I'm running an update query in mysql like this one. It is designed to update the mycount and mysum columns of record 5 in mytable if and only if mycount is null.
If it's not null, there are no rows to update, but the subquery still gets run, which is expensive. Is there any way to create a query that will only run the subquery if there is anything to update?
UPDATE mytable
CROSS JOIN (
SELECT COUNT(*) thiscount, SUM(mycolumn) thissum
FROM(
SELECT mycount, mysum
FROM <some complicated query>
)t
)t2
SET mycount=thiscount,
mysum=thissum
WHERE id=5;
AND mycount IS NULL;
This version should only run the subquery if there are rows.

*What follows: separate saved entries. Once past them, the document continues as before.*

Calculated properties

InGa2BAs4 (space group P3m1, #156) | GFN1-xTB (tight binding) | wavenumber of the lowest-lying optical phonon at the Brillouin zone centre (negative if imaginary): 25.51 cm⁻¹
HfGe3O8 (space group Immm), on the lattice of HfTi3O8 | DFT (PBE) | mean distance to the closest neighbouring atom: 1.951 Å | average distance from the Ge site to its 6 nearest neighbors: 1.978 Å
ordered HfS1.5Se0.5 (space group P3m1, #156) | PBE+D3(BJ) | elastic stiffness coefficient c33: 44.29 GPa | elastic stiffness coefficient c44: 12.57 GPa
BaCu2O2 (space group I4_1/amd, #141), -3% biaxial strain in the (100) plane | DFT (r2SCAN) | atomic volume: 16.0 Å³/atom; vs experiment: unstrained BaCu2O2 (I41/amd): volume = 16.48 Å³/atom (diffraction)
ordered Na0.5K0.5Cl (space group R-3m, #166), on the lattice of NaAgCl2 | DFT (PBE) | static dielectric constant: 4.4
ordered TlCuCl1.5Br1.5 (space group Cm, #8) | PET-OMat-S (machine-learned potential) (remark: without LO-TO splitting) | highest optical phonon frequency at Γ: 280 cm⁻¹
W2Se3Te (space group P3m1) | rev-vdW-DF2 | atomic volume: 21.7 Å³/atom
NaTaN2 (space group R-3m, #166) | DFT (r2SCAN) | calculated density: 6.866 g/cm³ | mean distance to the closest neighbouring atom: 2.127 Å | lattice parameter a: 3.160 Å | lattice parameter c: 19.46 Å | average distance from the Na site to its 2 nearest neighbors: 2.193 Å; vs experiment: a = 3.139, c = 16.925 Å
FeNiB (space group Fmmm, #69) | MACE-MPA-0 (machine-learned potential) | atomic volume: 8.9 Å³/atom
Ba2ZnAsBi (space group Ima2, #46) | MACE-MPA-0 (machine-learned potential) | compression modulus: 32 GPa
half-Heusler MgAuSn | DFT (PBE) | average DOS within approximately ±0.2 eV of the Fermi level: 0.349 states/eV per atom | average Fermi velocity: 9.867 10⁵ m/s | GH: 26.84 GPa | E_VRH: 71.08 GPa | elastic stiffness coefficient c11: 96.35 GPa | elastic stiffness coefficient c12: 52.88 GPa
Hf2ZrMoO8 (space group Amm2, #38) | DFT (PBE) | calculated density: 8.457 g/cm³ | mean distance to the closest neighbouring atom: 2.087 Å | lattice parameter a: 3.576 Å | b-axis length: 7.177 Å | lattice parameter c: 10.28 Å | average distance from the Mo site to its 4 nearest neighbors: 2.074 Å
CsTlBr2 (space group P-3m1) | PBE0@PBE | theoretical band gap: 4.77 eV
NbAs (space group I4_1md, #109), -1% biaxial strain in the (110) plane | SCAN | atomic volume: 17.2 Å³/atom; vs experiment: unstrained NbAs (I41md): volume = 17.39 Å³/atom (diffraction)
Mg2SSe (space group P3m1) | MS2 | harmonic mean of the directional hole effective masses: 0.854 m_e
CuAu-type In0.5Ga0.5As, +3% uniaxial strain along [110] | PBE+D3(BJ) | atomic volume: 26.3 Å³/atom
ordered InSb0.25As0.75 (space group P-43m, #215) | DFT (PBEsol) | compression modulus: 52 GPa
NiMnSb (space group I-4m2, #119) | SevenNet-0 (machine-learned potential) (remark: not the ground state) | atomic volume: 17.3 Å³/atom; vs experiment: NiMnSb (F-43m): volume = 17.23 Å³/atom (diffraction)
BaGe (space group Cmcm, #63) | DFT (PBE) | atomic volume: 33.8 Å³/atom; vs experiment: volume = 32.45 Å³/atom (diffraction)
RuIrGeSi (space group P4mm) | optB88-vdW (remark: without LO-TO splitting) | highest optical phonon frequency at Γ: 365 cm⁻¹
TaSbS5 (space group I4mm) | DFT (PBE) | average DOS within approximately ±0.2 eV of the Fermi level: 0.457 states/eV per atom
Na4IrO4 (space group I4/m, #87), -3.6% uniaxial strain along [110] | hybrid DFT (HSE06) | maximum atom-resolved spin moment: 1.738 Bohr magnetons
KTiO3 (space group P4mm, #99) | PW91 | average DOS within approximately ±0.2 eV of the Fermi level: 0.541 states/eV per atom
Y2O3 (space group R-3, #148), at 2 GPa | DFT (PBEsol) | calculated density: 5.032 g/cm³ | mean distance to the closest neighbouring atom: 2.206 Å | shortest Y–X distance (X any atom): 2.194 Å; vs experiment: Y2O3 (Ia-3) at ambient pressure: density = 5.033 g/cm³ (theoretical (fully dense) density)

Calculations on an O atom (bonded to 2 In and 2 Zn; 3.55 Å from the defect) at interstitial H (charge -1; as a hydroxyl; nearest metals Ga at 2.2 Å, Ga at 2.5 Å, Ga at 2.7 Å, Zn at 2.8 Å and In at 3.0 Å) in amorphous-phase InGaZnO₄ with r2SCAN (remark: not checked against measurements; a learned potential made the glass; metals trap two of the electrons, and in HSE06 such forms are almost never as stable as charge +1; includes a lasting rearrangement of the glass; without the cell's charged background, about 0.2 eV higher per unit of positive charge; with the core hole its sign may differ) yield an initial-state O 1s binding-energy shift (relative to its element's mean in the defect-free film) of -0.79 eV and an initial-state O 1s binding-energy shift (relative to the same atom without the defect) of -0.27 eV.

But, it has the downside of running it twice for each row being updated:
UPDATE mytable
SET mycount = (SELECT COUNT(*) as thiscount
FROM (SELECT mycount, mysum
FROM <some complicated query>
) t
),
mysum = (SELECT SUM(mycolumn) as thissum
FROM (SELECT mycount, mysum
FROM <some complicated query>
) t
)
WHERE id = 5 AND mycount IS NULL;
You can do this so long as the subqueries do not contain mytable
.
EDIT:
I'm not sure that the following is guaranteed to work, but it might work in practice:
UPDATE mytable
SET mycount = (SELECT (CASE WHEN @x := SUM(mycolumn) THEN COUNT(*)
ELSE COUNT(*)
END) as thiscount
FROM (SELECT mycount, mysum
FROM <some complicated query>
) t
),
mysum = @x
WHERE id = 5 AND mycount IS NULL;
I just don't think that MySQL guarantees the order of evaluation of set
clauses. But it would normally do them as written.